Look for the word "equibiaxial" in the entries below, then copy every line that has it.

▶ [Records from a data collection]:
──────

PtNiSi2 (Pmn21), -1.6% biaxial strain in the (100) plane
functional: GGA-PBE
distance from Ni to its farthest first-shell neighbor: 2.819 angstrom
lattice strain Δd/d0 of the (100) planes: 1.797 %

PdNiLi4As4 (C2/m, No. 12), -1% equibiaxial strain in (001)
functional: GGA-PBEsol
distance from Ni to its farthest first-shell neighbor: 2.712 angstrom
lattice strain Δd/d0 of the (001) planes: 0.447 %

PtNi3Si4 (Pmc21), +2% uniaxial strain along [100]
functional: GGA-PBE
distance from Ni to its farthest first-shell neighbor: 2.824 angstrom
average strain perpendicular to the loading direction: -0.789 %

Ag2NiSn (Pmmn)
functional: GGA-PBEsol
distance from Ni to its farthest first-shell neighbor: 2.959 angstrom

NiSi (Pmmn)
functional: GGA-PBE
distance from Ni to its farthest first-shell neighbor: 2.682 angstrom

NiPtGeSi (Pm, No. 6), -1% equibiaxial strain in (010)
functional: GGA-PBE
distance from Ni to its farthest first-shell neighbor: 2.904 angstrom
lattice strain Δd/d0 of the (010) planes: 1.177 %

Sn2NiCu4Ag (Amm2, No. 38), +1% equibiaxial strain in (100)
functional: GGA-PBEsol
distance from Ni to its farthest first-shell neighbor: 2.912 angstrom
lattice strain Δd/d0 of the (100) planes: -1.031 %

NiPd2PtSi4 (Pm, No. 6), +0.75% equibiaxial strain in (001)
functional: GGA-PBE
distance from Ni to its farthest first-shell neighbor: 2.515 angstrom
lattice strain Δd/d0 of the (001) planes: -0.812 %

{"compound": "Hf2SiN4", "space_group": "P-3m1", "method": "SevenNet-0 (machine-learned potential)", "lowest optical phonon at the zone centre (negative if imaginary) [cm⁻¹]": -26.49}
{"compound": "Cs2PdH4", "space_group": "P42/mnm", "method": "B3PW91", "computed smallest direct gap [eV]": 4.629}
{"compound": "rhombohedral AgBa2FO2", "space_group": "R-3m", "method": "hybrid DFT (HSE06)", "remark": "doubtful", "hole mass (harmonic mean over directions) [m_e]": 2.494}
{"compound": "tetragonal TiZnZr2", "space_group": "P4_2/mmc", "method": "DFT (r2SCAN)", "resistivity from phonons at 300 K (in the basal plane) [μΩ cm]": 50.38, "resistivity from phonons at 300 K (along c) [μΩ cm]": 60.55, "electron-phonon coupling constant λ": 0.572, "electrons' mean free path at 300 K [nm]": 3.721}
{"compound": "tetragonal BeS2Zn", "space_group": "P-4m2", "method": "PET-OMat-S (machine-learned potential)", "lowest optical phonon at the zone centre (negative if imaginary) [cm⁻¹]": 144.7, "mean lattice thermal conductivity at 300 K [W/(m K)]": 23.82, "lattice thermal conductivity across the c axis at 300 K [W/(m K)]": 26.92, "lattice thermal conductivity along the c axis at 300 K [W/(m K)]": 17.63, "mean lattice thermal conductivity at 300 K with a single isotope of each element [W/(m K)]": 26.03}
{"compound": "trigonal InSnTe3", "space_group": "P-31m", "method": "optPBE-vdW", "lowest optical phonon at the zone centre (negative if imaginary) [cm⁻¹]": 26.59}
{"compound": "A-type La2O3", "method": "DFT (PBEsol)", "remark": "without LO-TO splitting", "top optical phonon [cm-1]": 439, "measured": "highest zone-centre phonon = 408 cm⁻¹ (single crystal, Raman spectroscopy)"}
{"compound": "trigonal BePb2SSe2", "space_group": "P-3m1", "method": "MACE-MPA-0 (machine-learned potential)", "elastic constant C11 [GPa]": 19.52, "elastic constant C12 [GPa]": 94.76, "elastic constant C13 [GPa]": 43.44, "elastic constant C33 [GPa]": 116.8, "elastic constant C44 [GPa]": 15.73}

NaIrIn3 (Cmmm, No. 65) was studied in r2SCAN meta-GGA, where its absorption of a small sphere in water (400 to 700 nm) equals 16 μm²/μm³ and its absorption of a small sphere in water (700 to 1350 nm) equals 6.2 μm²/μm³. Within r2SCAN meta-GGA, SrPd5 (P6/mmm, No. 191) is found to have an electrons per atom (filled shells, Pd 4d) of 9.4 and a band centre from the Fermi level (filled shells, Pd 4d) of -2.46 eV. Sr3Mg2Au3In (Amm2, No. 38) was studied in r2SCAN meta-GGA, where its interband ε2 (3 eV) equals 5.7 and its interband ε2 (5 eV) equals 4.6. Within r2SCAN+rVV10, ThSiTe (I4/mmm, No. 139) is found to have an interband ε2 (3 eV) of 18 and an interband ε2 (5 eV) of 8.7.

──────

▶ [TASK ANSWER]:
PdNiLi4As4 (C2/m, No. 12), -1% equibiaxial strain in (001)
NiPtGeSi (Pm, No. 6), -1% equibiaxial strain in (010)
Sn2NiCu4Ag (Amm2, No. 38), +1% equibiaxial strain in (100)
NiPd2PtSi4 (Pm, No. 6), +0.75% equibiaxial strain in (001)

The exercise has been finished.